In July, the Supreme Court handed down a unanimous decision that put an end to the impeachment fiasco. The Court declared the articles of impeachment “unconstitutional,” null, and void ab initio (from the beginning) for violating the one-year bar, which prohibits the filing of more than one impeachment case against the same official within one year.
The SC ruled that the House’s expediting the fourth impeachment complaint trampled Duterte’s right to due process and that the transmittal of the articles of impeachment to the Senate was irregular.
The SC ruling stated that when the 19th Congress ended without the House acting on the first three complaints, the same were “effectively terminated and dismissed,” from which the one-year bar was reckoned.
The House prosecution panel, however, countered that the one-year bar was “never circumvented” because the initiation was only triggered when the fourth complaint mustered more than a one-third vote, a prerequisite in the impeachment process.
The House argued that the SC, in effect, introduced a new interpretation of the one-year bar, which the SC itself outlined under Francisco v. House of Representatives and Gutierrez v.
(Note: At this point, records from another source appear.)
Output of a DFT surrogate for known or invented materials (not calculations).

formula; method; remark; work of separation (WoS) [J/m^2]
hexagonal cadmium sulfide (10-10)/tetragonal barium triselenide (101) stack, coincidence cell 2; ML-r2SCAN+rVV10; this method failed a lab check; 0.53
hexagonal AuSn(0001)/chalcopyrite CuBS2(101) stack; ML-r2SCAN+rVV10; this method failed a lab check; 1.18
hexagonal scandium oxysulfide (0001)/monoclinic alumina(100) stack; ML-r2SCAN+rVV10; this method failed a lab check; 1.05
hexagonal NbAu2(11-20)/trigonal CaMg2As2(0001) stack; ML-r2SCAN+rVV10; this method failed a lab check; 1.69
t-ZrO2(100)/anticotunnite cesium sulfide (100) stack; ML-r2SCAN+rVV10; this method failed a lab check; 0.67
pyrochlore bismuth iridate (100)/NaCl-type terbium nitride (100) stack; ML-r2SCAN+rVV10; this method failed a lab check; 1.62
pyrochlore bismuth ruthenate (111)/trigonal GST(0001) stack; ML-r2SCAN+rVV10; this method failed a lab check; 0.62
tetragonal PZT 50/50 (100) [perovskite (110)]/orthorhombic antimony selenide (100) stack; ML-r2SCAN+rVV10; this method failed a lab check; 0.51
tetragonal hafnium dihydride (101)/trigonal Mg3Nb6O11(0001) stack; ML-r2SCAN+rVV10; this method failed a lab check; 1.44
cubic gallium nitride (110)/cubic gallium nitride (111)A stack; ML-r2SCAN+rVV10; this method failed a lab check; 3.46
P-3m1 SrZn2P2(0001) on P63mc ZnO(0001)A; ML-r2SCAN+rVV10; this method failed a lab check; 1.67
fcc copper(111)/tetragonal bismuth oxyselenide (101) stack, coincidence cell 3; ML-r2SCAN+rVV10; this method failed a lab check; 0.92
tetragonal PZT 50/50 (110) [perovskite (100)]/cubic silicon(110) stack; ML-r2SCAN+rVV10; this method failed a lab check; 1.44
hexagonal PtSb(10-11)/cubic cesium hydride (100) stack; ML-r2SCAN+rVV10; this method failed a lab check; 1.13
tetragonal lanthanum oxychloride (001)/tetragonal AgLaOS(001) stack; ML-r2SCAN+rVV10; this method failed a lab check; 0.60
Fm-3m CeO2(111) on Fm-3m SrSe(100); ML-r2SCAN+rVV10; this method failed a lab check; 0.59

Committee on Justice.
Under existing jurisprudence, impeachment proceedings can only be initiated after the complaint is referred to the House Committee on Justice or filed with the secretary-general by at least one-third of all House members.
In her petition before the SC, Duterte alleged that the House deliberately froze the first three impeachment complaints and did not refer them to the Speaker’s office to avoid triggering the one-year constitutional bar while it awaited the fourth impeachment complaint.
The House challenged the SC’s decision despite the latter declaring it “immediately executory.”
This rendered the impeachment case against the VP unresolved and pending before the SC.
Duterte has repeatedly denied any wrongdoing, calling the impeachment a “well-funded” and “coordinated political attack” meant to derail her plan to run for president in the 2028 elections.
She is reportedly seen as the frontrunner in the next presidential election and consistently leads surveys as the preferred successor to Marcos.